Fords directions as usual were CRAP having very little to do with actual location of the bolts through the floor pan on my 94'.
I had to knock the tabs up and the bolt assembly out via BFH up through the hole and shove them aside in the unibody. Then took a punch and hit it through the hole to mark the hole position to be cut through the floor pan.
I cut exactly where they said to cut on the passenger side by their measurements and ended up way the freak off so much I could barely knock the tabs back down. Then did it my way on the drivers side and was right on the money with plenty of room.

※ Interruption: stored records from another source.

First-principles data

BiSb₃ (R3m), Ge at the Sb position (Ge_{Sb}) (next to 6 Sb), substituted fraction x = 1/21 by PBE (remark: doubtful: it includes the strain energy of another functional's geometry) => substitutional energy 0.26 eV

Simulation summary

According to self-consistent phonons (a learned potential corrected by r2SCAN, on DFT's structure as the potential relaxed it when warm), wurtsalt ZnZrN2 [P3m1] (temperature: 300) has a lowest static phonon frequency in the supercell at room temperature (SCPH, r2SCAN-corrected potential) of 57 1/cm, a static-limit frequency of the lowest-lying mode that doubles the unit cell, from SCPH at room temperature with a machine-learned potential corrected to the r2SCAN level of 57 1/cm, a lowest static optical phonon frequency at Γ (SCPH, r²SCAN-corrected potential, 300 K) of 97 1/cm, a static frequency of the softest zone-centre optic mode, when that mode is polar, from SCPH at room temperature using an r²SCAN-corrected interatomic potential of 97 1/cm, an anharmonicity measure σ including zero-point motion at room temperature from SCPH with an r2SCAN-corrected potential of 0.23 and a volume at room temperature from SCPH with an r2SCAN-corrected machine-learned potential of 12.40 Å³/atom.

Calculated properties

crystal	symmetry	case	functional	remark	result
amorphous Si$_{44}$O$_{66}$ cell representing SiOₓ at x = 1.5	-	reaction Si-O + H2O → Si-OH + H-O of one molecule with one Si-O bond, at one 1.64 Å bond picked as typical, with the attacked Si bonded to 4 O, and the leaving O to 2 Si at an angle of 124° to the bond	PBE0-D3(BJ) on r2SCAN+rVV10 geometries	the glass is a bond-switching model	calculated band gap at Γ of the host cell before the molecule is added 5.01 eV; calculated HOMO–LUMO gap of the reactant-complex cell at Γ 4.95 eV; calculated zone-center band gap of the reacted supercell 4.93 eV
clean Si(001) 2×1 surface, four-dimer cell	-	reaction Ge2H6(g) → GeH3* + GeH3* (dissociative adsorption; the two halves go to facing atoms of two dimer rows) at whichever two nearby dimer atoms give the lowest path (bare Si and bare Si), 1.18 nm² cell	transition-state theory on HSE06-D3(BJ)//r2SCAN+rVV10	r2SCAN+rVV10 missed its lab check on barriers; a spin crossing wasn't calculated; a state with two lone dangling bonds may have a lower, spin-polarized form	log10 of the rate constant in s⁻¹ from the adsorbed state at 800 °C 10.0; log10 of the rate constant in s⁻¹ from the adsorbed state at 1000 °C 10.4
interstitial H in amorphous In-Ga-Zn oxide (In:Ga:Zn = 3:1:1)	-	mean over sites	DD-PBE0	a learned potential made the glass; not checked against measurements; leaves out levels buried in the valence band, so may be too shallow; some of its traps are shallow in r2SCAN, and may ionise in a larger cell	filled Kohn-Sham defect level relative to the conduction band minimum (charge -1, as a hydroxyl beside two trapped electrons) -1.42 eV
single Ni atom on freestanding 1H-phase WS$_2$ monolayer with both S atoms removed from each of two neighbouring columns	-	-	RPBE on r2SCAN+rVV10 geometries	not checked against measurements	penetration barrier through the sheet from the landing site 2.29 eV
wurtzite GaN	P6$_3$mc, no. 186	$\mathrm{F_{i}}$ center, charge 0, spin 1/2, about Cs symmetry, nucleus: Ga with 4 N at 1.88 to 1.95 Å, 1.88 Å from the atom with the most spin	DFT-HSE06	this charge is never the stable one; the isotropic part lacks core polarization	⁶⁹Ga isotropic hyperfine coupling -106 MHz; Ga-69 dipolar hyperfine constant A$_{dip}$ (A∥ = A$_{iso}$ + 2A_dip) 2.29 MHz
gas-phase ligand exchange Nb((CH3)3CN)(N(CH3)2)3 + Al(CH3)3 → Nb((CH3)3CN)(N(CH3)2)2(CH3) + Al(N(CH3)2)(CH3)2	-	-	ωB97X-D3(BJ)	-	length of the newly formed Al–N bond in the second product 1.78 angstrom; Mayer bond order between the newly bonded Al and N atoms in the second product 1.14; Hirshfeld partial charge q(Al) in the second product 0.57 e
gas-phase reaction SiCl4(PH3) → SiCl4 + PH3	-	-	ωB97M(2)//PBE0-D3(BJ)	not checked against measurements; a ligand is only loosely held	reaction enthalpy for bond cleavage at 298 K 1.8 kJ mol⁻¹
Al3Y	P63/mmc	interstitial N	DFT-r2SCAN	-	defect relaxation volume (288-site supercell) 1.7 Å^3; distance from the point-defect atom to the closest aluminum atom 1.96 angstrom; Bader net charge of the nitrogen atom forming the defect -2.39 e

DFT results

zinc blende BN, -1.2% [110] uniaxial strain; PET-OMat-S (machine-learned potential); average κL at 300 K 799.9 W/(m K); κl,avg (300 K, no isotope scattering) 1654 W/(m K) [experiment: unstrained BN (cubic, F-43m): thermal conductivity 749 W/(m K) (300 K)]
indium phosphide InP, -1% [111] uniaxial strain; LDA; mean atomic volume 25.0 Å³/atom [experiment: unstrained InP (F-43m): volume 25.27 Å³/atom (diffraction)]
γ-MoC, P = 15 GPa; r²SCAN; mean atomic volume 9.9 Å³/atom
kotulskite (PdTe) [P63/mmc], at 2 GPa; GGA-PBE; wavenumber of the lowest-lying optical phonon at the Brillouin zone centre (negative if imaginary) 76.57 cm^-1
elpasolite Cs2NaYBr6; GGA-PBE; computed minimum direct band gap 4.220 eV
gallium phosphide GaP; rSCAN; computed minimum direct band gap 2.254 eV [experiment: smallest direct gap 2.89 eV]
lanthanum aluminum indium nitride La6AlInN2 [Fm-3m]; PET-OMAD-S (machine-learned potential); mean atomic volume 26.2 Å³/atom
WRe intermetallic [Pm-3m]; GGA-PBEsol; mass density 20.27 g/cm³; nearest-neighbor distance averaged over all atoms 2.700 Å; lattice parameter a 3.118 Å; mean distance between the rhenium site and the 8 closest atoms 2.700 Å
{"formula": "tetragonal copper dialuminide (CuAl2)", "sg": "I4/mcm", "case": "free-standing (110) slab, 3.11 nm thick,, 29 atomic planes thick, aluminum outermost on each side, initially 1.35 Å from the aluminum plane beneath, conduction along [001] at 300 K, decomposed by atomic-sphere weights", "xc": "r²SCAN", "G_layer/G_total (ballistic, layer 25 from the top, Al) [%]": 3.0, "G_layer/G_total (ballistic, layer 26 from the top, Al) [%]": 1.4, "G_layer/G_total (ballistic, layer 27 from the top, Cu) [%]": 7.7, "G_layer/G_total (ballistic, layer 28 from the top, Al) [%]": 1.4, "G_layer/G_total (ballistic, layer 29 from the top, Al) [%]": 3.3}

Computed values

Task: estimate the optB88-vdW//r2SCAN+rVV10 result for the reaction MoO2Cl2 → MoO2Cl* + Cl* at a full inhibitor layer of isopropanol (bound by iPrOH → C3H7O* + ½ H2; 3.9 per nm²), less one molecule per cell, on bare Mo(110) (1.54 nm² cell) (remark: not checked against measurements).
Answer: reaction energy (from the separated reactants to the adsorbed products) -4.65 eV

Task: estimate the DFT-PBEsol result for the jump of one matrix aluminum atom into an adjacent vacant aluminum site in Al$_3$Hf in I4/mmm (2.77 Å jump with fractional vector -0.5, -0.5, 0, from the 4d Al site to an equivalent one, D022 structure) (remark: not checked against measurements).
Answer: energy barrier 0.66 eV

Q: What does optB88-vdW//rev-vdW-DF2 give for HN(CH3)2 adsorbed on Al/Sc-terminated Al3Sc(111) (remark: the same calculation in rev-vdW-DF2 missed its lab check)?
A: The adsorption energy (negative if bound) is -1.20 eV and the formation energy (against CH4(g), NH3(g) and H2(g)) is 0.68 eV.

Q: What does DFT-HSE06 give for Ga,Sc-codoped polar orthorhombic (Pca2_1) ZrO$_2$ with Ga on 3.12% and Sc on 3.12% of the cation sites and compensating vacancies on 1.56% of the O sites (stress-free, one quasi-random Zr30GaScO63 cell, single domain, axis 1 the long one and 3 along the polarization as counted from fluorite) (remark: not checked against measurements)?
A: The elastic constant C11 is 325 GPa, the elastic constant C22 is 392 GPa, the elastic constant C33 is 395 GPa, the elastic constant C23 is 130 GPa, the elastic constant C13 is 96 GPa and the elastic constant C12 is 126 GPa.

Q: What does DFT-r2SCAN give for H_i defect in amorphous In-Ga-Zn oxide, cation ratio In:Ga:Zn = 10:1:1 (charge -1, with H bonded to In at 1.76 Å, and 2.79 Å from the nearest O) (remark: a learned potential made the glass; this method's wavenumbers just missed their lab check)?
A: The highest harmonic wavenumber of H is 1604 cm-1 and the Bader charge of H is -0.39 e.

Task: estimate the r2SCAN+rVV10 result for a top Hf atom (originally bonded to 4 O and 3 Cl) carrying 3 NMe2 (the surface has 3 Cl fewer) on chlorinated monoclinic HfO2(-111), with 9.2 Cl per nm² (1.31 nm² cell) (remark: includes the strain of a crowded layer).
Answer: Bader charge of the Hf atom 2.41 e, total Bader charge of the ligands -1.62 e, outward displacement of the Hf atom 3.92 Å, length of the Hf atom's shortest bond to the surface 2.64 Å and number of the Hf atom's remaining bonds to the surface 2

Task: estimate the DD-r2SCAN result for the F$_{\mathrm{O}}$–N$_{\mathrm{O}}$ complex in cubic Y$_2$O$_3$ in Ia$\bar{3}$ (in its lowest form at each charge) (remark: the pair may not be bound; the supercell may bias an open shell's anisotropy; not checked against measurements).
Answer: slope of the formation energy with tensile biaxial strain in the (001) plane (charge +3, Fermi level at the valence band top, minimum over orientations) -127 meV/%, slope of the formation energy with tensile biaxial strain in the (001) plane (charge +3, Fermi level at the valence band top, maximum over orientations) 35 meV/%, slope of the formation energy with tensile strain under uniaxial stress along [110] (charge +3, Fermi level at the valence band top, minimum over orientations) -62 meV/% and slope of the formation energy with tensile strain under uniaxial stress along [110] (charge +3, Fermi level at the valence band top, maximum over orientations) 48 meV/%

Task: estimate the DFT-r2SCAN result for the 12 O atoms (those within 4 Å of the defect) at an O vacancy (charge 0; the missing O was bonded to 4 In; nearest metals In at 1.7 Å, In at 2.1 Å, In at 2.2 Å, In at 2.4 Å and Ga at 3.4 Å) in amorphous oxide with a metal composition of In:Ga:Zn = 3:1:2 (remark: not checked against measurements; a learned potential made the glass; includes a lasting rearrangement of the glass).
Answer: mean initial-state O 1s binding-energy shift (relative to the same atoms without the defect) -0.14 eV

Task: estimate the DFT-PBEsol result for the band of the bend of OH bonded to Si (mixed with the motion of the slab's own bonds; Si-O stretch of OH bonded to Si; the higher in wavenumber of 2 such; 3 modes per cell) at the reacting site before the step O-H* + HfBr4 → O-HfBr3* + HBr on (101) surface of α-cristobalite SiO$_2$ with 4.9 Q³ silanols/nm² (1.6 nm² cell) (remark: not checked against measurements; rough, from few k-points).
Answer: infrared intensity (per cell, summed over both in-plane directions) 220 km/mol

Q: What does r2SCAN+rVV10 give for one Kr atom on free-standing pristine graphene (remark: r2SCAN+rVV10 missed its lab check on the few such cases measured)?
A: The adsorption energy (in its physisorption well, negative if bound) is -0.123 eV.

Task: estimate the HSE06//r2SCAN+rVV10 result for monolayer MoS2, after adsorbing 5.7 F per nm² (1.40 nm² cell) (remark: a rebuilt layer, which a real surface needn't reach).
Answer: highest occupied level of the slab (relative to vacuum) -6.62 eV and lowest unoccupied level of the slab (relative to vacuum) -5.84 eV

Q: What does DFT-HSE06 give for H_i defect in amorphous In-Ga-Zn oxide, cation ratio In:Ga:Zn = 2:1:3 (162-atom sample no. 2) (remark: a learned potential made the glass; not checked against measurements; the RPA puts such levels lower in energy)?
A: The transition level below conduction band (+1/-1, between each charge's most stable site, counting only the hydride at -1) is -0.98 eV and the transition level below conduction band (+1/-1, between each charge's most stable site) is -0.68 eV.

Q: What does ωB97M-V//ωB97X-D3(BJ) give for the gas-phase dissociation Sn(SiMe3)Cl3⁻ → Sn(SiMe3)Cl2⁻ + Cl (remark: not checked against measurements)?
A: The dissociation energy at 0 K is 2.50 eV.

Task: estimate the r2SCAN on HSE06 geometries result for a Fe$_{\mathrm{i}}$ center in 4H-SiC in P6$_3$mc (4H polytype, charge 0, spin 1, about C3v symmetry, nucleus: C with 4 Si at 1.81 to 1.96 Å and 1 Fe at 2.05 Å, 2.05 Å from the atom with the most spin, mean of 3 alike) (remark: in a test radical the isotropic part was over 25% off the all-electron value).
Answer: isotropic ¹³C hyperfine coupling a -0.25 MHz and axial ¹³C hyperfine coupling b (A∥ = a + 2b) 1.81 MHz

Task: estimate the HSE06 on r2SCAN geometries result for Si on an interstitial site at the Shockley partial with a 90° angle between Burgers vector and dislocation line in Si in Fd$\bar{3}$m (Burgers vector 1/6⟨112⟩, line along ⟨110⟩, glide plane (111), core structure: glide set, with the double-period reconstruction, one defect per 15.4 Å of line) (remark: the same calculation in r2SCAN missed its lab check).
Answer: binding energy to the dislocation (positive if they attract, Fermi level 0.09 eV above the valence band) 1.47 eV and binding energy to the dislocation (positive if they attract, Fermi level 0.97 eV above the valence band) 2.47 eV

Task: estimate the rev-vdW-DF2 result for CO adlayer on the Ru(10$\bar{1}$5) surface (1.35 nm² cell).
Answer: work function (8.9 per nm²) 6.73 eV, mean Bader charge per adsorbate (8.9 per nm²) -0.24 e, work function (11.8 per nm²) 6.85 eV, mean Bader charge per adsorbate (11.8 per nm²) -0.28 e, work function (14.8 per nm²) 6.68 eV and mean Bader charge per adsorbate (14.8 per nm²) -0.33 e

Q: What does rev-vdW-DF2//r2SCAN+rVV10 give for the reaction benzotriazole → C6H5N3* (with its ring open) on bare TiN(100) surface (1.16 nm² cell) (remark: not checked against measurements)?
A: The reaction energy (from the separated reactants to the adsorbed products) is -1.67 eV.

Q: What does r2SCAN+rVV10 give for Te-for-Se substitution in a freestanding 1T-phase SnSe$_2$ monolayer (remark: a lower bound, as the guest's own compounds aren't counted; not checked against measurements)?
A: The formation energy when neutral (Sn-rich, with Te from solid Te) is 0.01 eV and the formation energy when neutral (Se-rich, with Te from solid Te) is 0.56 eV.

Q: What does DFT-PBEsol give for a Fe$_{\mathrm{Ga}}$ center in ZnInGaO$_4$ in R3m (ordered model, charge +1, 4 unpaired electrons)?
A: The distance from Fe to O (the nearest O) is 1.85 Å, the stretching force constant between Fe and O (the nearest O) is 8.3 eV/Å², the distance from Fe to O (the 2nd to 5th nearest O) is 1.88 Å and the stretching force constant between Fe and O (the 2nd to 5th nearest O) is 6.4 eV/Å².

Task: estimate the HSE06 (partly with r2SCAN force constants) + T-matrix and Boltzmann transport result for Pd on Al's site in alpha-Al2O3 in R-3c (charge +1, no free-carrier scattering, 1e20 defects/cm³) (remark: the same calculation in r2SCAN missed its lab check on dopants that give free carriers; the defect's scattering is probably a little low).
Answer: lattice thermal conductivity at 300 K (perpendicular to c) 29.5 W/(m K) and lattice thermal conductivity at 300 K (along c) 30.6 W/(m K)

Task: estimate the PBE0-D3(BJ)//ωB97X-D3(BJ) result for the reaction ZrCl$_2$Br(g) → ZrClBr(g) + Cl(g) (remark: not checked against measurements).
Answer: bond dissociation energy at 0 K 5.20 eV

Q: What does r2SCAN + SOC + Boltzmann transport give for L12 TiIr3 in Pm-3m (remark: the same calculation in r2SCAN missed its lab check)?
A: The phonon-limited resistivity at 295 K is 14.1 μΩ cm, the phonon-limited resistivity at 373 K is 18.1 μΩ cm and the phonon-limited resistivity at 673 K is 33.0 μΩ cm.

Q: What does rev-vdW-DF2 give for the step in which adsorbed C$_2$H$_2$ and adsorbed O react to give adsorbed CHC and adsorbed OH on Co(0001) (remark: not checked against measurements)?
A: The reaction energy (each species adsorbed separately) is 0.56 eV.

Q: What does r2SCAN+rVV10 give for layered hexagonal (held flat) GaN with Sc on 25% of the cation sites (stress-free, one quasi-random Ga36Sc12N48 cell)?
A: The volume per cation site is 23.07 Å³ and the c/a ratio is 1.339.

Start off real slow and easy with your hole saw too or you'll end up fubarring your hand against the brake pedal like I did LOL!
( got in a hurry )

I HIGHLY suggest attaching a socket adapter to your drill, lubing up the new bolts and nuts, and then running them in and out a few times BEFORE you place them in final position in the subframe though.
Then coating them real well with never seize.
This should GREATLY reduce stress on replacement and lessen the chance of those WEAK ASS tabs bending over again and having to rip the carpet back up and pulling the plug out.
Then use your drill with socket attachment to run up the bolts and tighten them by hand with your torque wrench of breaker bar. The faster and steadier you run those bolts up the less chance things can go wrong due to wobble and what not knocking them around, and the never seize will make them easy as pie to remove if you need to again in the future.